■ Exercise
What you need to produce from the material below is an exact transcription of the lines from the one with "14.3 Å³ per atom \\" through the one with "Sn$_2$BiSe$_2$I$_3$ & Cmc2$_1$", both included, and no other line.
──────────────────────────────
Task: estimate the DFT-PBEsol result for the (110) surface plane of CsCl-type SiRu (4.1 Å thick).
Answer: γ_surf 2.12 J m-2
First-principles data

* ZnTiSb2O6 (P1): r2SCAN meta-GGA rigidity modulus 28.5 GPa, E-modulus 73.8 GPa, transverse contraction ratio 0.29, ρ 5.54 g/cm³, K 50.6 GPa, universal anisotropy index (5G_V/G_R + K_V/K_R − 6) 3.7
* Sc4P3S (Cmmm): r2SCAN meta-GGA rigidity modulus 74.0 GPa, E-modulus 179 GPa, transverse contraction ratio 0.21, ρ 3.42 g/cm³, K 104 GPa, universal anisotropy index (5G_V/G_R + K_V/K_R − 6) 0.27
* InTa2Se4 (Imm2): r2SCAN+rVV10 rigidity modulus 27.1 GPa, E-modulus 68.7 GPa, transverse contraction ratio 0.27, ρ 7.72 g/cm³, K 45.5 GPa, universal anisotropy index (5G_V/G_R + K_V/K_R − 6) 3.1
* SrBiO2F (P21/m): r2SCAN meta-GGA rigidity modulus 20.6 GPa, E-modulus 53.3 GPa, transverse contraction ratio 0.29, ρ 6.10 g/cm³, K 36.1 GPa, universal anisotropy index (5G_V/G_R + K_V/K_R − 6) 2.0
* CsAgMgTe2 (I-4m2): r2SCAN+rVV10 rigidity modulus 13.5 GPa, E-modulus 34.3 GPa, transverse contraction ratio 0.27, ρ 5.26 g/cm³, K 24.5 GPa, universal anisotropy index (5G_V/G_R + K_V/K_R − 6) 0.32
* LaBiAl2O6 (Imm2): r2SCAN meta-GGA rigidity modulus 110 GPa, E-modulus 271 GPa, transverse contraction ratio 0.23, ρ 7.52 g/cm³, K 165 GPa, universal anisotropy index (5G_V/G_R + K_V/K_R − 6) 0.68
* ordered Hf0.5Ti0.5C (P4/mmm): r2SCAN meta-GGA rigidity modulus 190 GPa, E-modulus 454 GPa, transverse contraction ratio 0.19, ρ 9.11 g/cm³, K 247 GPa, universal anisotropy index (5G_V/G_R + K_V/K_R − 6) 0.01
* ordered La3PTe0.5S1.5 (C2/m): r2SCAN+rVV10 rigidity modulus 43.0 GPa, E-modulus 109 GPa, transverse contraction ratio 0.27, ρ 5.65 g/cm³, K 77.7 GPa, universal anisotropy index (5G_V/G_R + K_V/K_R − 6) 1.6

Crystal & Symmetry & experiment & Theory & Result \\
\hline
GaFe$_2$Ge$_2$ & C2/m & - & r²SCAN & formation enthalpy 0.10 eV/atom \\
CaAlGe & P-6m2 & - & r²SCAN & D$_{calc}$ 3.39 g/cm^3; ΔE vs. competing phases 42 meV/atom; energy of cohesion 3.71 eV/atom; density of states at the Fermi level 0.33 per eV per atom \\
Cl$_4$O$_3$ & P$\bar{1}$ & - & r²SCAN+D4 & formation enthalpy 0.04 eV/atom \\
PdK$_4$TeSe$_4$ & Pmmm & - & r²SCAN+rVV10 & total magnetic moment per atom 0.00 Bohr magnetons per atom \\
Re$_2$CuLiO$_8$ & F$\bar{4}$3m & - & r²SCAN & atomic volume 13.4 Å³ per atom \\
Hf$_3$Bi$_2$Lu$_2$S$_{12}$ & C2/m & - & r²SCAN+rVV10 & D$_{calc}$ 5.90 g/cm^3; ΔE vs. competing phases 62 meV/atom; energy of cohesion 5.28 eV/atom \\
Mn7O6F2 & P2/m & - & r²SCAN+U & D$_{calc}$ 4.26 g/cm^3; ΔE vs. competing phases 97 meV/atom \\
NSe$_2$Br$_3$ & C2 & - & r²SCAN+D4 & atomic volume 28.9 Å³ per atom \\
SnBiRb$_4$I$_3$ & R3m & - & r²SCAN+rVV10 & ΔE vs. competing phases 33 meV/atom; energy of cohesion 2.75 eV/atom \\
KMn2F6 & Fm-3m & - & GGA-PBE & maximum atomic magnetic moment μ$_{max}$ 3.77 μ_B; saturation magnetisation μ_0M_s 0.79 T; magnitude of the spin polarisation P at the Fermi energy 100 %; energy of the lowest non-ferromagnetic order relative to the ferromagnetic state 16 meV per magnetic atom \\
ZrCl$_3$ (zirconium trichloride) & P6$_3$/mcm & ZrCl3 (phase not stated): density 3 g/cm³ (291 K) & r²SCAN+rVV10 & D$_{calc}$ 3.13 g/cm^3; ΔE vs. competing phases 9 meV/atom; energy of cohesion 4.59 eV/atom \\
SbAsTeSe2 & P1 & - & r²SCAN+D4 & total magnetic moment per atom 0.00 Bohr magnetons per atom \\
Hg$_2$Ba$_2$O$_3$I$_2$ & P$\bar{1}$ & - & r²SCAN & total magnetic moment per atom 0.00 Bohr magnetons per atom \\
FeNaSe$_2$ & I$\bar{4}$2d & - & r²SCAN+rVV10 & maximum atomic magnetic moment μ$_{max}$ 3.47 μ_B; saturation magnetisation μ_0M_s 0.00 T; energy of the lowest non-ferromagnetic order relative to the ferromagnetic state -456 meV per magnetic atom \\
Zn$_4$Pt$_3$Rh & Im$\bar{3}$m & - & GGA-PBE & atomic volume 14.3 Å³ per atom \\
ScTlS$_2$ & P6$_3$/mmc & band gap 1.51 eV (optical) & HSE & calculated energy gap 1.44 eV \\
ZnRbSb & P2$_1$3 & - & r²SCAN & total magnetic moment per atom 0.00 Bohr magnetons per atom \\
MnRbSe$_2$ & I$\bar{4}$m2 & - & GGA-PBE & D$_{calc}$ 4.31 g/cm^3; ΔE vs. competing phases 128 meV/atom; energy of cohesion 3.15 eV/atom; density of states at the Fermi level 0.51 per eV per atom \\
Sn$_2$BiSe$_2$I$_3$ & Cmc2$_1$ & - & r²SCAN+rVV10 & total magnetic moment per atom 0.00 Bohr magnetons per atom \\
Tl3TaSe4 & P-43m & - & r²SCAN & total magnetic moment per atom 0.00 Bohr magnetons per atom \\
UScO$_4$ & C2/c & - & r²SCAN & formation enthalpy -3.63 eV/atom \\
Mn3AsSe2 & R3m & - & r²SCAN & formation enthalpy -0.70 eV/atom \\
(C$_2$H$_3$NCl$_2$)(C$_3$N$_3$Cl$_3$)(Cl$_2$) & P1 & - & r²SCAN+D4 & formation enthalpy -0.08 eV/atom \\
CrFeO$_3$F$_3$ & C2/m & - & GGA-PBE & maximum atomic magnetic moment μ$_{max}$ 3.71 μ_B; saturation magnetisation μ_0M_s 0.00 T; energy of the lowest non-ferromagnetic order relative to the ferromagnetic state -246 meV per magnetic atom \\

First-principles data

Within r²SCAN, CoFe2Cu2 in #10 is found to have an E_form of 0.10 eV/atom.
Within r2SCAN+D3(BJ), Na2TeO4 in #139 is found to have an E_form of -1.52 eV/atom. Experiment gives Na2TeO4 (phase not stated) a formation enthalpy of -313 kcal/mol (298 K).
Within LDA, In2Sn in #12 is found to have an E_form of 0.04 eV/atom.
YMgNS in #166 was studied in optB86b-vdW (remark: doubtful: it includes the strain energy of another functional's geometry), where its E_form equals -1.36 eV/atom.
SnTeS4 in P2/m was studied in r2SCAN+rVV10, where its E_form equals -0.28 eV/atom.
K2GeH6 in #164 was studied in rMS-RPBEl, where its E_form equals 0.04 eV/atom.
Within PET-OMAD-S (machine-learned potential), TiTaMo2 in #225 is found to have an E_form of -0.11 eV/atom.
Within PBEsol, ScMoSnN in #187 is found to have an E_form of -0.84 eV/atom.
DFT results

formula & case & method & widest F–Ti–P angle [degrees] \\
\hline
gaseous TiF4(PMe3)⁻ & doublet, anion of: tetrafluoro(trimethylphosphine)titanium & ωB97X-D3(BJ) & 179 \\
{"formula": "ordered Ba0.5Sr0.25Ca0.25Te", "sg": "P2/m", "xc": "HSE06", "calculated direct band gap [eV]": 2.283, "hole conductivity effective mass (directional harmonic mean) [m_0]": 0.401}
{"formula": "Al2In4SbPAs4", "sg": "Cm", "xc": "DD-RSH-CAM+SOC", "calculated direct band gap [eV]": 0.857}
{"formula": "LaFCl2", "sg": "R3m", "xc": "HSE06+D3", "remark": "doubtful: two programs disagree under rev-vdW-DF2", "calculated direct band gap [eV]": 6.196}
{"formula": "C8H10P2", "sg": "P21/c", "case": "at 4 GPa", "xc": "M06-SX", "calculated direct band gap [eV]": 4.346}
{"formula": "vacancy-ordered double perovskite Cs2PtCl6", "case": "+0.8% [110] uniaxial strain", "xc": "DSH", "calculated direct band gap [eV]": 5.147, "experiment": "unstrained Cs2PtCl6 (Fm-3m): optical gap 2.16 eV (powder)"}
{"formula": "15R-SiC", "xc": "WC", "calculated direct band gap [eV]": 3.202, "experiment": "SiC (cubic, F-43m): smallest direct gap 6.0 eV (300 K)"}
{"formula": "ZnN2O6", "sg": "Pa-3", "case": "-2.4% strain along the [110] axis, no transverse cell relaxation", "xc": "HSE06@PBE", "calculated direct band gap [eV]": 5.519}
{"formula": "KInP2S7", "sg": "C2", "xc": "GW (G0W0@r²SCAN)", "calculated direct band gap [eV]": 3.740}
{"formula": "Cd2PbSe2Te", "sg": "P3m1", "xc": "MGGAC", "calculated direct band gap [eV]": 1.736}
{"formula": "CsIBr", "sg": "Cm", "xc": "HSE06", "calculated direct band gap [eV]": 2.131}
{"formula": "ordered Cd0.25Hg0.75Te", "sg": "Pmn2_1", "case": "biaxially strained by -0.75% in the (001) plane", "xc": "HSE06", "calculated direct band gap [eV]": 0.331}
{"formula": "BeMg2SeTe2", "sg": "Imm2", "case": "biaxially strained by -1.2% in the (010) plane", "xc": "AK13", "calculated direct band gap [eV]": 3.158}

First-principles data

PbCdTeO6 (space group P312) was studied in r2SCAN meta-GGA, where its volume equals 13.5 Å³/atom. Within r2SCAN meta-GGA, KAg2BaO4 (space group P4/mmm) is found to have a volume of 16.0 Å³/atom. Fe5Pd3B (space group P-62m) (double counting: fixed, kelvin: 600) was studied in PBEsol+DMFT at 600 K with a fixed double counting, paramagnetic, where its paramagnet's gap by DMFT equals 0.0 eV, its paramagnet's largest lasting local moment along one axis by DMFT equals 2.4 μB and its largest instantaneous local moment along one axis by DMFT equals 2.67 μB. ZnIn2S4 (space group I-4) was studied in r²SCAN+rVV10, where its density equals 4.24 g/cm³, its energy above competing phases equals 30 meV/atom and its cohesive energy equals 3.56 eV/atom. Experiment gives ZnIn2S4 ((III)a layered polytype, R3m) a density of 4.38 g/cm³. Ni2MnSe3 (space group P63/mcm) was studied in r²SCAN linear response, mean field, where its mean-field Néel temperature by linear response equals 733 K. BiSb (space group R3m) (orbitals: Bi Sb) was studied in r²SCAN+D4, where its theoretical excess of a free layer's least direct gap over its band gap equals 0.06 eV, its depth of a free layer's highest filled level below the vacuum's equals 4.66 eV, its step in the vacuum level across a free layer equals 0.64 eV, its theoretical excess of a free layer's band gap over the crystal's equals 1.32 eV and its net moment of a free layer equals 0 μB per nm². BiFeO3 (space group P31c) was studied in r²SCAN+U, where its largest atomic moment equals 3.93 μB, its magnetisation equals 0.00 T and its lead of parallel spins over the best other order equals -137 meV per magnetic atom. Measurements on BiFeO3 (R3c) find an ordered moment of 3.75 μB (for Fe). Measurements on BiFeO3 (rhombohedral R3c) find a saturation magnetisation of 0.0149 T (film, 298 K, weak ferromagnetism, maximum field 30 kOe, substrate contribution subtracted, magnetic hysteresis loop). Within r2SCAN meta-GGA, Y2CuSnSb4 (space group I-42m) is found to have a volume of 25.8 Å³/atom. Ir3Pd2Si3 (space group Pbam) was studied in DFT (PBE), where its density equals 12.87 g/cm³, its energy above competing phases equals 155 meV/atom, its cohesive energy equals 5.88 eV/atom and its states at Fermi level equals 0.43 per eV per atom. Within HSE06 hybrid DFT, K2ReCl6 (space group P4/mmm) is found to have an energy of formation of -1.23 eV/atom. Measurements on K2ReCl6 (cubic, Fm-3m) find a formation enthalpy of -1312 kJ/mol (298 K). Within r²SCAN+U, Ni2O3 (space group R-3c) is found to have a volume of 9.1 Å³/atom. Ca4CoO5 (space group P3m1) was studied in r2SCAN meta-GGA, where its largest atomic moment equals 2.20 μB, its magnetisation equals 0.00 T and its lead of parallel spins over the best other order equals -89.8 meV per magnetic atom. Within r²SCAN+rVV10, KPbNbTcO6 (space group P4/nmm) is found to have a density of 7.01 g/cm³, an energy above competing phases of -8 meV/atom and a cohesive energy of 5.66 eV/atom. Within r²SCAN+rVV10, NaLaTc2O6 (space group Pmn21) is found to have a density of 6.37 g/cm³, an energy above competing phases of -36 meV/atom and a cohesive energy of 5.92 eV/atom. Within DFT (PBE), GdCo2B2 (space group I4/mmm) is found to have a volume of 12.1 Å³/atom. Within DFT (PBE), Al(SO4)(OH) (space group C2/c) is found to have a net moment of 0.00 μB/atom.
──────────────────────────────
■ Solution
Zn$_4$Pt$_3$Rh & Im$\bar{3}$m & - & GGA-PBE & atomic volume 14.3 Å³ per atom \\
ScTlS$_2$ & P6$_3$/mmc & band gap 1.51 eV (optical) & HSE & calculated energy gap 1.44 eV \\
ZnRbSb & P2$_1$3 & - & r²SCAN & total magnetic moment per atom 0.00 Bohr magnetons per atom \\
MnRbSe$_2$ & I$\bar{4}$m2 & - & GGA-PBE & D$_{calc}$ 4.31 g/cm^3; ΔE vs. competing phases 128 meV/atom; energy of cohesion 3.15 eV/atom; density of states at the Fermi level 0.51 per eV per atom \\
Sn$_2$BiSe$_2$I$_3$ & Cmc2$_1$ & - & r²SCAN+rVV10 & total magnetic moment per atom 0.00 Bohr magnetons per atom \\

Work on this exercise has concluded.